Re: Bill of materials / Groups in Groups

From: <joe_celko_at_my-deja.com>
Date: 2000/01/26
Message-ID: <86nuja$39s$1_at_nnrp1.deja.com>#1/1


>> I'd wager that if you can define "domain constraint" so that your two
constraints above qualify, then I can show that my ridiculous one-table employee + department example from 1/13 is in DKNF by that definition!<<

Not without a uniqueness constraint on the table. Also the pair of emp_id and dept_id had no restrictions on it, so you could get a cross join of those two domains.
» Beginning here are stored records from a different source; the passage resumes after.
KO (Cmce), (110) surface, 7.2 Å film; HSE; conduction band minimum below the vacuum level 0.76 eV
I<sub>2</sub>Na<sub>4</sub>O (100) (No. 139), 6.9 Å film; r2SCAN+D4; conduction band minimum below the vacuum level 2.03 eV
AuPSr (11-20) (No. 194), 4.3 Å film; LAK; conduction band minimum below the vacuum level 2.72 eV
Hf<sub>2</sub>S<sub>8</sub>SnZr (No. 12), freestanding sheet, 2 layers; rVV10; conduction band minimum below the vacuum level 5.81 eV
Al<sub>3</sub>As<sub>2</sub>P (100) (No. 119), 6.0 Å film; DFT-LDA; conduction band minimum below the vacuum level 5.35 eV
ordered In<sub>0.5</sub>Ga<sub>0.5</sub>Sb (110) (No. 122), 11.2 Å film; MS-PBEl; conduction band minimum below the vacuum level 3.91 eV
BaSn2Te3 (P-3m1), (11-20) surface, 9.2 Å film; r²SCAN; conduction band minimum below the vacuum level 2.79 eV
PbSnTe<sub>2</sub> (No. 38), freestanding sheet, 2 layers; r2SCAN+rVV10 (remark: doubtful); conduction band minimum below the vacuum level 3.22 eV
Mn<sub>2</sub>S<sub>6</sub>Sn (No. 12), freestanding sheet, 1 layer; DFT-LDA; conduction band minimum below the vacuum level 5.93 eV
Sn<sub>2</sub>SrTe<sub>3</sub> (11-20) (No. 164), 11.3 Å film; r²SCAN; conduction band minimum below the vacuum level 3.48 eV
In<sub>2</sub>P<sub>2</sub>Sr (11-20) (No. 166), 8.2 Å film; r2SCAN+D3(BJ)-ATM; conduction band minimum below the vacuum level 2.92 eV
lithium hexafluorozirconate (Li<sub>2</sub>ZrF<sub>6</sub>) (No. 162), (10-11) slab, 12.6 Å film; r²SCAN; conduction band minimum below the vacuum level 3.18 eV
GaO<sub>3</sub>Sc (001) (No. 15), 5.3 Å film; HSE; conduction band minimum below the vacuum level 2.69 eV
PbCd2SeTe2 (Cm), (010) surface, 4.5 Å film; HSE; conduction band minimum below the vacuum level 3.17 eV
CsGeS<sub>5</sub>Ta (010) (No. 2), 13.2 Å film; HSE12; conduction band minimum below the vacuum level 3.53 eV
lithium hexafluorostannate (Li<sub>2</sub>SnF<sub>6</sub>) (No. 136), (001) slab, 9.2 Å film; DFT-LDA; conduction band minimum below the vacuum level 3.81 eV
InGa5TeSe5, sheet; DFT-LDA (remark: doubtful); conduction band minimum below the vacuum level 4.25 eV
HgNaSe (010) (No. 12), 5.4 Å film; r²SCAN; conduction band minimum below the vacuum level 2.78 eV
InNaSe<sub>2</sub> (11-20) (No. 166), 6.0 Å film; LAK; conduction band minimum below the vacuum level 3.44 eV
ordered In<sub>0.4</sub>Ga<sub>0.4</sub>Al<sub>0.2</sub>N (100) (No. 5), 7.4 Å film; HSE; conduction band minimum below the vacuum level 3.32 eV
BaLaNO (11-20) (No. 160), 5.7 Å film; PBEsol+D3; conduction band minimum below the vacuum level 1.48 eV
silver gallium telluride (AgGaTe<sub>2</sub>) (No. 14), (010) slab, 4.1 Å film; HSE; conduction band minimum below the vacuum level 3.30 eV
PtSSe<sub>3</sub>Zr (No. 8), freestanding sheet, 2 layers; HSE06+D3 (remark: doubtful); conduction band minimum below the vacuum level 4.59 eV
Hf<sub>2</sub>Se<sub>6</sub>Sn (No. 162), freestanding sheet, 1 layer; HSE12; conduction band minimum below the vacuum level 5.43 eV
lanthanum indate (LaInO<sub>3</sub>) (No. 11), (010) slab, 4.1 Å film; HISS+SOC; conduction band minimum below the vacuum level 2.02 eV
ordered Mg<sub>0.2</sub>Cd<sub>0.8</sub>S<sub>0.6</sub>Te<sub>0.4</sub> (100) (No. 119), 4.3 Å film; TM; conduction band minimum below the vacuum level 3.74 eV
As<sub>2</sub>BK<sub>3</sub> (110) (No. 15), 12.6 Å film; r2SCAN+D3(BJ)-ATM+SOC; conduction band minimum below the vacuum level 1.35 eV
HfSn2S6 (P-31m), sheet, 3 layers; DFT-LDA; conduction band minimum below the vacuum level 6.15 eV
BeTe<sub>3</sub>Zn<sub>2</sub> (11-20) (No. 156), 8.4 Å film; HSE; conduction band minimum below the vacuum level 2.97 eV
ScAlO3 (P21/m), (010) surface, 9.7 Å film; r2SCAN+rVV10; conduction band minimum below the vacuum level 1.52 eV
CsI<sub>3</sub>Ni (10-10) (No. 194), 13.7 Å film; GGA-PBEsol (remark: not the ground state); conduction band minimum below the vacuum level 3.94 eV
BeCl<sub>3</sub>Rb (010) (No. 36), 6.9 Å film; GGA-PBEsol; conduction band minimum below the vacuum level 1.39 eV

What you could have done is:

 CREATE TABLE Personnel
 (emp_id INTEGER NOT NULL PRIMARY KEY,
  emp[_name CHAR(30) NOT NULL);

 CREATE TABLE Departments
 (dept_id INTEGER NOT NULL PRIMARY KEY,
  dept_name CHAR(20) NOT NULL);

 CREATE TABLE Assignments
 (emp_id INTEGER NOT NULL

         REFERENCES Personnel(emp_id)
         ON DELETE CASCADE
         ON UPDATE CASCADE,
  dept_id INTEGER NOT NULL
         REFERENCES Departments(dept_id)
         ON DELETE CASCADE
         ON UPDATE CASCADE,

  PRIMARY KEY (emp_id, dept_id));

When you had both the empty and department names in one table, you had FDs on partial keys. You might want to add an assignment_nbr as the key to this table, but that would depend on the semantics of the situation.